EntertainmentTrending

New Zealanders have chosen design for possible new flag

New Zealanders have chosen design for possible new flag

New Zealanders have chosen a design for a possible new flag that features the country's iconic silver fern next to the stars that make up the Southern Cross constellation.

Preliminary results from a postal ballot were announced today with the results too close to call between two flags that featured the same design but with different colours.

The winner will be announced on Tuesday once all late votes and postal votes are counted.

But that will not mark the end of the process. Whichever flag wins on Tuesday will then be pitted head-to-head against the current flag in a second vote to be held in March.

New Zealanders were choosing between five options for an alternative flag. Two of the five options were designed by Kyle Lockwood with the colour in the top left corner black in one design and red in the other.

Preliminary results released today showed the black option winning 50.5% of the vote and the red option 49.5% in a run-off voting system.

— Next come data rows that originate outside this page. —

First-principles data

r2SCAN+rVV10 run on InGeSb (P63mc) finished: ΔE_f = 0.10 eV/atom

Calculated properties

| Formula | Space group | Theory | Result |
|---|---|---|---|
| tetragonal Pd<sub>2</sub>SrSiAs | I4mm | r2SCAN | spectral reflectance R(λ) at 450 nm 39 %; spectral reflectance R(λ) at 550 nm 41 %; spectral reflectance R(λ) at 633 nm 52 %; spectral reflectance R(λ) at 650 nm 51 % |
| Y6PtI10 | P-1 | r²SCAN+rVV10 | splitting of the top two valence bands 0.08 eV |
| monoclinic C<sub>8</sub>H<sub>10</sub>Br<sub>2</sub> | C2/c | HSE06 | calculated E<sub>g</sub> (direct) 5.17 eV; calculated band gap with SOC 5.13 eV |
| orthorhombic Sr-Ca-Ag compound SrCaAg<sub>2</sub> | Pmma | r2SCAN | Sr 4d contribution to N(E<sub>F</sub>) in states per eV per Sr atom 0.83; Ca 3d contribution to N(E<sub>F</sub>) in states per eV per Ca atom 0.52; Ag 4d contribution to N(E<sub>F</sub>) in states per eV per Ag atom 0.029 |
| orthorhombic sodium lithium neptunium oxide (NaLiNpO<sub>4</sub>) | Imma | r2SCAN | atomic volume 13.3 Å³ per atom |
| tetragonal Y-Au-Zn compound Y<sub>2</sub>AuZn | P4/mmm | r2SCAN | N(E<sub>F</sub>) including spin-orbit coupling 0.57 per eV per atom |
| monoclinic nickel silicide (Ni<sub>5</sub>Si) | Cm | r2SCAN | minimum Ni–Si interatomic distance 2.35 angstrom; Ni–Ni nearest-neighbor distance 2.42 angstrom |
| Ir2CuB | Cmcm | r2SCAN | calculated band gap with SOC 0.00 eV |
Mg2ZnO3 (P-3m1, no. 164), calculated at 300 K by DFT-r2SCAN -> κ_ph 13 W/(m K), isotopically pure κ_ph 13 W/(m K), κ_L at 100 nm grain size 8.8 W/(m K), lattice thermal diffusivity 3.7 mm²/s, isochoric volumetric heat capacity 3.41 MJ/(m³ K), anharmonic linewidth/frequency (heat-capacity-weighted, %) 1.9
BaSbBr (P21/m), at 300 K by r²SCAN+rVV10 (remark: metallic, and in good metals electrons carry most of the heat; the lattice part leaves out scattering by electrons, so may be too high) -> κ_L,a 2.9 W/(m K), κ_L,b 3.5 W/(m K), phonon thermal conductivity parallel to c 1.9 W/(m K)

## LaY3HfZr3O14 (space group R-3m, #166)
HSE06 results
theoretical band gap: 4.8 eV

cubic indium monoarsenide (F-43m), [111] tensile deformation with full transverse and shear relaxation / r2SCAN / bond distance r_In–As (bond with the largest elongation, ε_tensile = 12.5%): 2.889 Å / bond distance r_In–As (bond with the largest elongation, ε_tensile = 15%): 2.974 Å / bond distance r_In–As (bond with the largest elongation, ε_tensile = 16.4%): 3.031 Å / bond distance r_In–As (bond with the largest elongation, ε_tensile = 17.5%): 3.076 Å / bond distance r_In–As (bond with the largest elongation, ε_tensile = 18.8%): 3.141 Å / bond distance r_In–As (bond with the largest elongation, ε_tensile = 20%): 3.207 Å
When Sc₃Se₂ (space group Pnma) is calculated with r²SCAN, the bulk modulus is 89 GPa.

Calculated properties

HISS + transition-state theory with a kT/h prefactor run on interfacial Si dangling bond (C₃ back-bonds) at nitrided SiO2 on polar 4H-SiC, 0.7 Å into the 4H-SiC from interface 1, the Si face, (0001), of 4H-SiC against nitrided SiO2, total charge +1, reaction: Si-H + H in a bond of the channel → bare Si + H2 (remark: one path at one site in one model; the bonds that change differ from those named; the same calculation in HSE06 missed its lab check) finished: log10 of the ZPE-corrected forward rate constant in s⁻¹ at 125 °C = 4.8, log10 of the ZPE-corrected forward rate constant in s⁻¹ at 400 °C = 8.3, zero-point-corrected log10 of the reverse reaction rate in s⁻¹ at 125 °C = -2.0, zero-point-corrected log10 of the reverse reaction rate in s⁻¹ at 400 °C = 4.3
HISS + transition-state theory with a kT/h prefactor run on regular near-interface Si-Si bond in a nitrided-SiO2/Si(001) stack, 1.2 Å into the Si from interface 1, total charge 0, reaction: Si-Si + HF → Si-F + H-Si (remark: one path at one site in one model; not checked against measurements) finished: log10 of the ZPE-corrected forward rate constant in s⁻¹ at 125 °C = -7.8, log10 of the ZPE-corrected forward rate constant in s⁻¹ at 400 °C = 0.9, zero-point-corrected log10 of the reverse reaction rate in s⁻¹ at 125 °C = -11.3, zero-point-corrected log10 of the reverse reaction rate in s⁻¹ at 400 °C = -1.2
HSE06 + transition-state theory with a kT/h prefactor run on SiO2 on Si0.75Ge0.25(001) strained to Si, Si dangling bond (backed by two Si and one Ge, a centre of the Pb family) near the interface, 0.9 Å into the Si0.75Ge0.25 from interface 1, total charge 0, reaction: Si-H → H in one of that atom's back bonds (remark: one path at one site in one model; this method missed its lab check) finished: log10 of the ZPE-corrected forward rate constant in s⁻¹ at 125 °C = -9.4, log10 of the ZPE-corrected forward rate constant in s⁻¹ at 400 °C = 0.0
HISS + transition-state theory with a kT/h prefactor run on near-interfacial V_O in model 2 of an amorphous SiO2/InGaZnO4 bilayer, both layers amorphous, 1.8 Å into the amorphous SiO2 from interface 1, total charge +1, reaction: among the atoms of Si-H-Si, a step that breaks In-O, In-O, Zn-O, O-Si and Si-H and forms In-O, In-O, Si-Si and O-H (remark: one path at one site in one model; a more direct path may be much lower; more than one step, with one saddle converged; not checked against measurements) finished: log10 of the ZPE-corrected forward rate constant in s⁻¹ at 125 °C = -34.8, log10 of the ZPE-corrected forward rate constant in s⁻¹ at 400 °C = -15.1
r²SCAN + transition-state theory with a kT/h prefactor run on regular Si-O bond near the interface of HfO2/SiO2 on Si(001), 1.7 Å into the amorphous SiO2 from interface 1, the upper (001) face of Si against SiO2, total charge 0, reaction: among the atoms of Si-O + H2O, a step that breaks Hf-O and O-H and forms O-H and Si-O (remark: one path at one site in one model; a more direct path may be much lower; not checked against measurements) finished: log10 of the ZPE-corrected forward rate constant in s⁻¹ at 125 °C = -24.3, log10 of the ZPE-corrected forward rate constant in s⁻¹ at 400 °C = -8.9, zero-point-corrected log10 of the reverse reaction rate in s⁻¹ at 125 °C = 5.7, zero-point-corrected log10 of the reverse reaction rate in s⁻¹ at 400 °C = 8.9
r²SCAN + transition-state theory with a kT/h prefactor run on N vacancy near the interface of Si3N4 on the polar faces of GaN, 1.4 Å into the GaN from interface 1, the Ga face, (0001), of GaN against Si3N4, total charge +2, reaction: H in the N vacancy → the vacancy + H on a nearby anion (remark: one path at one site in one model; not checked against measurements) finished: log10 of the ZPE-corrected forward rate constant in s⁻¹ at 125 °C = -16.4, log10 of the ZPE-corrected forward rate constant in s⁻¹ at 400 °C = -4.2, zero-point-corrected log10 of the reverse reaction rate in s⁻¹ at 125 °C = -1.9, zero-point-corrected log10 of the reverse reaction rate in s⁻¹ at 400 °C = 4.4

formula & symmetry & measured & functional & result \\
\hline
Hf$_4$N$_5$ & C2/m & - & r2SCAN & D$_{calc}$ 11.35 g/cc; formation energy ΔE$_{cp}$ relative to the most competing phases -12 meV per atom; cohesive energy (E$_{coh}$) 7.39 eV atom⁻¹; electronic DOS g(E$_F$) 0.18 per eV per atom \\
barium tantalum oxynitride & Pmc2$_1$ & - & r2SCAN & D$_{calc}$ 8.56 g/cc; formation energy ΔE$_{cp}$ relative to the most competing phases 6 meV per atom; cohesive energy (E$_{coh}$) 6.75 eV atom⁻¹ \\
CeCs$_2$I$_6$ & Fm$\bar{3}$m & - & r2SCAN+rVV10 & D$_{calc}$ 4.70 g/cc; formation energy ΔE$_{cp}$ relative to the most competing phases -12 meV per atom; cohesive energy (E$_{coh}$) 3.20 eV atom⁻¹ \\
AsPt$_3$Sr & P4mm & - & PBE & D$_{calc}$ 12.52 g/cc; formation energy ΔE$_{cp}$ relative to the most competing phases 6 meV per atom; cohesive energy (E$_{coh}$) 4.94 eV atom⁻¹; electronic DOS g(E$_F$) 0.67 per eV per atom \\
ordered K$_{0.75}$Li$_{0.25}$I & R3m & - & r2SCAN+rVV10 & D$_{calc}$ 3.13 g/cc; formation energy ΔE$_{cp}$ relative to the most competing phases 36 meV per atom; cohesive energy (E$_{coh}$) 2.85 eV atom⁻¹ \\
vanadium disulfide & P$\bar{3}$m1 & - & PBEsol & D$_{calc}$ 3.91 g/cc; electronic DOS g(E$_F$) 0.68 per eV per atom \\
As$_8$P$_6$Sr$_3$ & P2$_1$/c & - & r2SCAN+rVV10 & D$_{calc}$ 4.13 g/cc; formation energy ΔE$_{cp}$ relative to the most competing phases 53 meV per atom; cohesive energy (E$_{coh}$) 3.53 eV atom⁻¹ \\
BrFSn & Pnma & - & r2SCAN+rVV10 & D$_{calc}$ 4.47 g/cc; formation energy ΔE$_{cp}$ relative to the most competing phases 31 meV per atom; cohesive energy (E$_{coh}$) 3.57 eV atom⁻¹ \\
PbS$_2$Sn & Pmc2$_1$ & PbS2Sn (teallite, GeS type, Pnma): density = 6.501 g/cm³ (298 K, X-ray diffraction) & rev-vdW-DF2 & D$_{calc}$ 6.26 g/cc; formation energy ΔE$_{cp}$ relative to the most competing phases 22 meV per atom \\
sodium thiosulfate & Cm & Na2S2O3 (P21/c): density = 2.345 g/cm³ & r2SCAN+rVV10 & D$_{calc}$ 2.05 g/cc; formation energy ΔE$_{cp}$ relative to the most competing phases 83 meV per atom; cohesive energy (E$_{coh}$) 4.00 eV atom⁻¹ \\
Cu3TaTe3Se & R3m & - & r2SCAN & D$_{calc}$ 6.76 g/cc; formation energy ΔE$_{cp}$ relative to the most competing phases 2 meV per atom; cohesive energy (E$_{coh}$) 4.01 eV atom⁻¹ \\
CuGeSr & P6$_3$/mmc & - & r2SCAN & D$_{calc}$ 5.30 g/cc; formation energy ΔE$_{cp}$ relative to the most competing phases 18 meV per atom; cohesive energy (E$_{coh}$) 3.65 eV atom⁻¹; electronic DOS g(E$_F$) 0.74 per eV per atom \\
NaO$_2$Ta & P6$_3$/mmc & - & r2SCAN & D$_{calc}$ 9.05 g/cc; formation energy ΔE$_{cp}$ relative to the most competing phases 17 meV per atom; cohesive energy (E$_{coh}$) 6.12 eV atom⁻¹ \\
Ba2(IO3)(OH)3 & P31m & - & r2SCAN+rVV10 & D$_{calc}$ 5.10 g/cc; formation energy ΔE$_{cp}$ relative to the most competing phases 62 meV per atom; cohesive energy (E$_{coh}$) 4.19 eV atom⁻¹ \\
bismuth sulfobromide & P3m1 & BiSBr (Pnma): density = 6.83 g/cm³ (298 K, X-ray) & r2SCAN+D4 & D$_{calc}$ 5.88 g/cc; formation energy ΔE$_{cp}$ relative to the most competing phases 46 meV per atom \\
CaPb2F6 & P-62m & - & r2SCAN & D$_{calc}$ 7.38 g/cc; formation energy ΔE$_{cp}$ relative to the most competing phases 23 meV per atom; cohesive energy (E$_{coh}$) 4.54 eV atom⁻¹ \\
iridium monoboride & P$\bar{6}$m2 & - & r2SCAN+rVV10 & D$_{calc}$ 15.77 g/cc; formation energy ΔE$_{cp}$ relative to the most competing phases 30 meV per atom; cohesive energy (E$_{coh}$) 7.15 eV atom⁻¹; electronic DOS g(E$_F$) 0.41 per eV per atom \\
Br$_2$CdGeSe & Cmcm & - & r2SCAN & D$_{calc}$ 4.67 g/cc; formation energy ΔE$_{cp}$ relative to the most competing phases 72 meV per atom; cohesive energy (E$_{coh}$) 2.69 eV atom⁻¹ \\
P$_2$TeZr$_3$ & R$\bar{3}$m & - & PBEsol & D$_{calc}$ 6.48 g/cc; electronic DOS g(E$_F$) 0.42 per eV per atom \\
CdK$_4$Sb$_2$ & R$\bar{3}$m & - & r2SCAN+rVV10 & D$_{calc}$ 2.77 g/cc; formation energy ΔE$_{cp}$ relative to the most competing phases 34 meV per atom; cohesive energy (E$_{coh}$) 2.04 eV atom⁻¹ \\
Au$_2$Ge$_2$SrTh & P$\bar{3}$m1 & - & PBEsol & D$_{calc}$ 10.24 g/cc; electronic DOS g(E$_F$) 0.22 per eV per atom \\
N$_2$YZr & P4/mmm & - & r2SCAN & D$_{calc}$ 6.55 g/cc; formation energy ΔE$_{cp}$ relative to the most competing phases 60 meV per atom; cohesive energy (E$_{coh}$) 6.76 eV atom⁻¹; electronic DOS g(E$_F$) 0.21 per eV per atom \\
CeLaSi$_4$ & P6/mmm & - & PBE & D$_{calc}$ 5.24 g/cc; formation energy ΔE$_{cp}$ relative to the most competing phases 21 meV per atom; cohesive energy (E$_{coh}$) 5.11 eV atom⁻¹; electronic DOS g(E$_F$) 0.95 per eV per atom \\
FeLi$_3$MoO$_5$ & P$\bar{1}$ & - & r2SCAN+U & D$_{calc}$ 4.53 g/cc; formation energy ΔE$_{cp}$ relative to the most competing phases 20 meV per atom \\
Li4Sr3Ge2N6 & C2/m & - & r2SCAN & D$_{calc}$ 4.46 g/cc; formation energy ΔE$_{cp}$ relative to the most competing phases -14 meV per atom; cohesive energy (E$_{coh}$) 3.94 eV atom⁻¹ \\
ordered Sr$_{0.5}$Ca$_{0.5}$H & R$\bar{3}$m & - & r2SCAN & D$_{calc}$ 2.60 g/cc; formation energy ΔE$_{cp}$ relative to the most competing phases 262 meV per atom; cohesive energy (E$_{coh}$) 2.38 eV atom⁻¹; electronic DOS g(E$_F$) 0.19 per eV per atom \\
TlLaO2 & R-3m & - & r2SCAN & D$_{calc}$ 8.08 g/cc; formation energy ΔE$_{cp}$ relative to the most competing phases 112 meV per atom; cohesive energy (E$_{coh}$) 5.36 eV atom⁻¹ \\
CdZn(CO3)2 & R-3 & - & r2SCAN & D$_{calc}$ 4.77 g/cc; cohesive energy (E$_{coh}$) 5.02 eV atom⁻¹ \\
H$_6$IrK$_2$ & Fm$\bar{3}$m & - & r2SCAN & D$_{calc}$ 3.35 g/cc; cohesive energy (E$_{coh}$) 2.77 eV atom⁻¹ \\
Al$_3$Ga$_2$Sc & P4/mmm & - & PBEsol & D$_{calc}$ 4.43 g/cc; electronic DOS g(E$_F$) 0.46 per eV per atom \\
Cu2BeZn & P4/mmm & - & PBE & D$_{calc}$ 7.36 g/cc; formation energy ΔE$_{cp}$ relative to the most competing phases 11 meV per atom; cohesive energy (E$_{coh}$) 3.07 eV atom⁻¹; electronic DOS g(E$_F$) 0.25 per eV per atom \\
tricadmium silicate & P$\bar{4}$3m & - & r2SCAN & D$_{calc}$ 6.35 g/cc; cohesive energy (E$_{coh}$) 4.23 eV atom⁻¹ \\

Latest figures from the Electoral Commission indicated it had received 1.53 million votes in the postal ballot, representing 48% of eligible voters in the country of 4.6 million people. Some late votes and overseas ballots will not be counted until Tuesday when the official result is announced.

Many in New Zealand consider the current flag to be outdated and too similar to Australia's flag.

It depicts Britain's Union Jack in the top left corner, which harks back to a colonial past that many New Zealanders are eager to put behind them.

New Zealand sometimes comes under the shadow of Australia, its larger neighbour, and having flags that are almost identical only compounds that problem.

However, there are plenty of New Zealanders who want to keep their current flag. Many veterans fought under the flag and feel a special bond to it. Others simply do not see any need for a change, or view the process as an expensive stunt initiated by Prime Minister John Key to distract from more pressing issues.